▶ WHAT YOU NEED TO DO
List every step given under the heading "2. Solution Steps" in the blog post below on finding the pair with the smallest difference, keeping the order and wording of the post.

═════ EXTRACTED TEXT ═════

1. Introduction
In this blog post, we'll explore a common algorithmic challenge - finding the pair of values, one from each of two unsorted arrays, that have the smallest (non-negative) difference. This problem is a good exercise in sorting and efficient searching.
Problem
Given two non-empty arrays of integers, the task is to find the pair of values (one value from each array) with the smallest (non-negative) difference.
Example:
Input: [1, 3, 15, 11, 2], [23, 127, 235, 19, 8]
Output: [11, 8]; this pair has the smallest difference.
2. Solution Steps
1. Sort both arrays to ensure efficient comparison.
2. Initialize pointers for each array, starting at the beginning.
3. Traverse both arrays and at each step, compute the difference between the elements pointed to by the pointers.
4. Keep track of the pair with the smallest difference found so far.
5. Move the pointer of the array that has the smaller element to the next position.

═════ MATERIAL PROVIDED ═════

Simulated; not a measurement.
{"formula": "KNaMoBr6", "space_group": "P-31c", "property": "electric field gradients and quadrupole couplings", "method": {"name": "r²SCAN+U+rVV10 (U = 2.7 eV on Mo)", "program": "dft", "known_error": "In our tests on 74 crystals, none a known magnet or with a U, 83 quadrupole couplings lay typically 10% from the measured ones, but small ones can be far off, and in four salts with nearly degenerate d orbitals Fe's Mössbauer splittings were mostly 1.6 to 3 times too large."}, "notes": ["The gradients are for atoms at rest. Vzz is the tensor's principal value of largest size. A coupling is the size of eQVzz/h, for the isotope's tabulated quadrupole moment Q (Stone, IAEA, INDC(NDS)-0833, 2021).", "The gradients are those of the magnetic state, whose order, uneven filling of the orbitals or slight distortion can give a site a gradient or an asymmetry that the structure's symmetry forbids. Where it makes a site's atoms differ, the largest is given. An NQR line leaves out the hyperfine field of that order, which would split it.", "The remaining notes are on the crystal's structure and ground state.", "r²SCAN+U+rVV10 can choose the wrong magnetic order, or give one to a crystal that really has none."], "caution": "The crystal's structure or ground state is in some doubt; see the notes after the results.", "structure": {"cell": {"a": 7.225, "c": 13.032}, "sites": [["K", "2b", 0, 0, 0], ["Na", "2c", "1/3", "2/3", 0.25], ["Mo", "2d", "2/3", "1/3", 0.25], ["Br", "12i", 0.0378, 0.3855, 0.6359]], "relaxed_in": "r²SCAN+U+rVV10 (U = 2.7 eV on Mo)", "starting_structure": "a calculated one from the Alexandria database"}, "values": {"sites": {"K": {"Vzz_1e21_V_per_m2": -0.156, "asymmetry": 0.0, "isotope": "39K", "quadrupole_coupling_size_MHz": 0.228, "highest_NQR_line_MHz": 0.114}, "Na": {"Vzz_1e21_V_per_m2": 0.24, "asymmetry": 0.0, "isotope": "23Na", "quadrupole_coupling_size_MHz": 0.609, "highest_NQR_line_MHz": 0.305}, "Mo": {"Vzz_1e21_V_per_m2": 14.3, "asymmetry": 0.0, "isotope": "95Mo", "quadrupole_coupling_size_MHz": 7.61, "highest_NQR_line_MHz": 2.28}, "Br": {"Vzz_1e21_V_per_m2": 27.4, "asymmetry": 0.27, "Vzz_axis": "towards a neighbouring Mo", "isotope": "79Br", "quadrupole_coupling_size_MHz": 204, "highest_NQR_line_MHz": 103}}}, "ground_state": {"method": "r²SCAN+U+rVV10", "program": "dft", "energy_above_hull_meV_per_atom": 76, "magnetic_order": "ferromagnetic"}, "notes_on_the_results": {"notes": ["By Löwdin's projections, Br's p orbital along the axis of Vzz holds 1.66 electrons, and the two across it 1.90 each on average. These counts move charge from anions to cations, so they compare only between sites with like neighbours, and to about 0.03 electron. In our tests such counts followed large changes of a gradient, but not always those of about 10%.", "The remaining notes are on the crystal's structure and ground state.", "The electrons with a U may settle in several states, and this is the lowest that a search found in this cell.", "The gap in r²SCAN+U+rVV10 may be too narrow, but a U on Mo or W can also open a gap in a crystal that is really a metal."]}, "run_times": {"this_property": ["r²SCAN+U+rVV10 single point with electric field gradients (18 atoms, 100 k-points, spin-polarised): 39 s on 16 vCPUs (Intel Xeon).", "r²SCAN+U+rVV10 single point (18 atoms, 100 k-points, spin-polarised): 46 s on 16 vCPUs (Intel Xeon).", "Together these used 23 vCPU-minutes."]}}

═════

▶ WRITTEN REPLY
1. Sort both arrays to ensure efficient comparison.
2. Initialize pointers for each array, starting at the beginning.
3. Traverse both arrays and at each step, compute the difference between the elements pointed to by the pointers.
4. Keep track of the pair with the smallest difference found so far.
5. Move the pointer of the array that has the smaller element to the next position.